Yes, if for whatever reason nobody values an activity over the fine my formula produces, then any amount in between will be equally efficient: in your example any fine above $500 is equally efficient. But note that nobody ever pays the fine! In the real world, someone ends up paying the fine, it is not the case that fines deter everyone. So your example isn't reality.

>Moreover, your answer assumes that utility can always be measured solely in terms of money. If we measure the utility of society in terms of the number of people speeding (lower is better), then no amount of money can compensate for an increase in the number of people speeding. Then the answer would be to set the fine such that the number of people who choose to speed is the lowest, and does not involve the "expected harm" to society at all.

Sure, if your goal is prevent speeding at any cost then you should set the fine to be infinite. Or rather, set it at max wealth (since above that can't be collected) and pour all your policing resources into detection.
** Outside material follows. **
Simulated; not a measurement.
{"reaction": "[Cd(H₂O)₇]²⁺ + C₂H₃O₂⁻ ⇌ [Cd(C₂H₃O₂)(H₂O)₅]⁺ + 2 H₂O", "what": "Binding of C₂H₃O₂⁻, to give Cd(II) with 1 × acetate, at a net charge of +1", "ligand": {"name": "acetate", "as_a_neutral_molecule": "C₂H₄O₂", "SMILES_without_its_movable_protons,_and_with_its_donors_numbered": "[O-:1]C(C)=[O:2]"}, "about": "An equilibrium in water at 25 °C and infinite dilution, of the sort that decides what wet etches, cleans and polishes dissolve and keep in solution. A complex here has one central atom, and is given in its lowest form found, with whatever number of bound waters that has. Ions and ligands are crossed to fill series, so many of these species would really precipitate, polymerise or react further, or form too slowly to be seen, and none of that is considered.", "series": ["Binding of C₂H₃O₂⁻, to give M(II) with 1 × acetate, at a net charge of +1", "Binding of L, with a charge of −1, to give Cd(II) with 1 × L, at a net charge of +1", "Binding of C₂H₃O₂⁻, to give Cd(II) with n × acetate, at a net charge of +2 − n"], "method": {"solvent": "There are two models of the water, both inside a continuum. The fuller one gives each solute 12 explicit outer waters, beyond any that are bound to its centre. The other has no outer waters. The continuum has no hydrogen bonds, and hydrates small or highly charged ions too weakly, so without outer waters a reaction that neutralises charge is often too favourable by many powers of ten.", "structures": "The learned potential OrbMol-v2, with a cheap continuum and corrections from DFT, searched the number of bound waters, the donors, the protons' places, the shape and the conformation. The lowest forms were then relaxed in B3LYP-D4 by PySCF, in C-PCM water with SMD's radii, with def2-SVP on H to F, def2-TZVP on heavier atoms (less the main groups' f functions), and diffuse functions on N, chalcogens and halogens. They were ranked by their free energy in ωB97M-V, the main method, less 8 kJ/mol for each bound water, which is our estimate of its gain from outer waters. The lowest was given outer waters, as were any close second and any likely form with one or two more bound waters, which may last only among outer ones. The lowest of those was then taken, by that method and the potential's vibrations. It's used in every method. The model with no outer waters uses the form from which that cluster was begun, which needn't be its own lowest. Except under its clusters, a species is described below as it is with no outer waters.", "outer_waters": "The learned potential searched about 250 arrangements of the outer waters on that form, and B3LYP-D4 relaxed the whole of the likeliest cluster in which the solute keeps its protons and ligands. Its vibrations are from one-sided differences of DFT's forces, less the potential's estimate of their anharmonic error. A solute X has the chemical potential of X(H₂O)₁₂, less that of (H₂O)₁₂ at a twelfth of the liquid's concentration. One minimum so stands for the liquid's many arrangements. The solute's conformation isn't searched again among the waters, so it may keep an inner hydrogen bond that they would really open. A free ligand, or an ion with only water's ligands, has the mean of up to three independent searches. Any CCSD(T) value with outer waters is ωB97M-V's, plus what CCSD(T) changes in the reaction without them, in which each proton is for this counted as H₃O⁺ less H₂O. There is none if a species has another form among the waters.", "free_energies": "All methods share the terms for nuclear motion: a rigid rotor with B3LYP-D4's unscaled harmonic vibrations, from differences of its forces, with Grimme's free-rotor entropy for modes under about 100 cm⁻¹. Small imaginary wavenumbers, which waters' nearly free turns often give, count as real. The terms include the spin's multiplicity and the symmetry number, which for a complex and its clusters is that of its donors on the nearest ideal polyhedron, halved if it's chiral and its ligand isn't. A linear complex has the whole molecule's, if that is larger. Other forms, conformers and orbital degeneracy aren't counted. Solutes are at 1 mol/L, and water is the pure liquid.", "energies": "Final energies are single points by PySCF, in the def2-TZVPD basis with density fitting, in SMD's continuum of water at 25 °C, with SMD18's radii for Br and I and at least 2 Å for each metal. Elements past Kr have def2's scalar-relativistic core potentials, and there is no other relativity, no spin–orbit coupling and no counterpoise correction. The second continuum is C-PCM, with 1.2 times the van der Waals radii (1.32 Å for H, and at least 2.4 Å for metals) and no surface tensions. The values in a vacuum are on the same structures. There most ions with two or more negative charges don't bind their last electrons, which only the basis holds in. CCSD(T) is a composite estimate of its basis limit in a vacuum, with ωB97M-V's solvation energy added: Hartree–Fock in quadruple zeta, MP2's correlation extrapolated from triple and quadruple zeta (both by PySCF), and Psi4's DLPNO-CCSD(T) less its local MP2 in triple zeta, with its normal cut-offs, but for a tight one on pairs and looser ones on triples. The bases are jun-cc-pV(n+d)Z for H, B to F and Al to Cl, cc-pwCVnZ for the d block, and aug-cc-pwCVnZ less its highest diffuse shell for the heavier p block, with core potentials from Cu on. The d block's outer cores and the heavier p block's d shells are correlated, and other cores are frozen. On 14 small reactions of ours, the local approximation was 0.014 eV (0.6% of their mean size) from canonical CCSD(T) on average, and at most 0.04 eV (3%), and bound every complex a little too weakly.", "water": "With outer waters, a water molecule's chemical potential is the step from (H₂O)₁₂ to (H₂O)₁₃, by the means of about 16 searches of each. Without them, it's that of one molecule in the continuum, at 55.34 mol/L.", "properties": "Charges, spins and Wiberg's bond orders are of ωB97M-V's orbitals in SMD, in intrinsic atomic orbitals that are built on the free atoms' Hartree–Fock orbitals. The frontier levels are that calculation's too, where the lowest empty one is often a diffuse state, and the dipole is about the centre of mass.", "tests": "Of 210 species that were searched again with twice the starts, 7 came out over 14 kJ/mol lower with outer waters, which is 2.5 powers of ten in a constant, and 5 as much higher. The largest fall was 20 kJ/mol. Of 893 searches of outer waters on ions that had several, 4 ended over 25 kJ/mol above another. Such a stray is left out, but wouldn't be noticed in a complex with a ligand, which has only one. In 91 reactions with no outer waters, ωB97M-V/def2-QZVPPD was 3.0 kJ/mol from the main method on average (4.7% of their free energies' mean size). In 91 reactions with no outer waters, ωB97M-V by Psi4 was 0.9 kJ/mol from the main method on average (1.4% of their free energies' mean size).", "runs": "The runs below include those on rival forms, whose warnings needn't apply to the forms that are used."}, "results": [{"model": "with 12 outer waters", "equation": "[Cd(H₂O)₇]²⁺ + C₂H₃O₂⁻ ⇌ [Cd(C₂H₃O₂)(H₂O)₅]⁺ + 2 H₂O", "known_error": "Against 287 binding constants that were measured, or follow from measured constants, ωB97M-V's values with 12 outer waters were 1.8 powers of ten off on average (52% of their mean size), with a mean error of +0.6. The other methods' average misses were: PBE0-D3(BJ) 2.2, r²SCAN-D4 1.9, CCSD(T) 2.3 (on 87). Between like-charged cases that differ only in the ion or the ligand, the 938 changes were off by 89% of their measured mean size, and 88% of the 490 of a power of ten or more had the right sign. Within one oxidation state, the 929 changes were off by 90% of their measured mean size, and 88% of the 481 of a power of ten or more had the right sign. The check of ωB97M-V, whose marks were 2 powers of ten, 50% and 85%, was missed. For the 203 with a ligand that we class, like this one, as binding by one donor, the mean error was +0.1, with a standard deviation of 1.9. For the 75 with this case's charges, the mean error was +0.4, with a standard deviation of 1.8. For the 14 with this ion, the mean error was +0.6, with a standard deviation of 1.4. For the 11 with this ligand, the mean error was +0.3, with a standard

Obviously, this also doesn't reflect reality.

>This can also be used to justify individual fines: if a 100 dollar fine is enough to stop you from speeding, and a 200 dollar fine is necessary to stop someone else from doing it, then why should I set the fine for both at 200 dollars? How can this be called efficient?

Again, it depends on the goals. In my framework the goal is to prevent people from doing something that harms society if and only if the benefit they get from it is less than the societal harm. Setting the fine equal to the harm (modulo probability) does that. If you charge some people more than this number, then they'll be deterred away from the action even when it would be efficient to do it. Conversely if some people are charged less.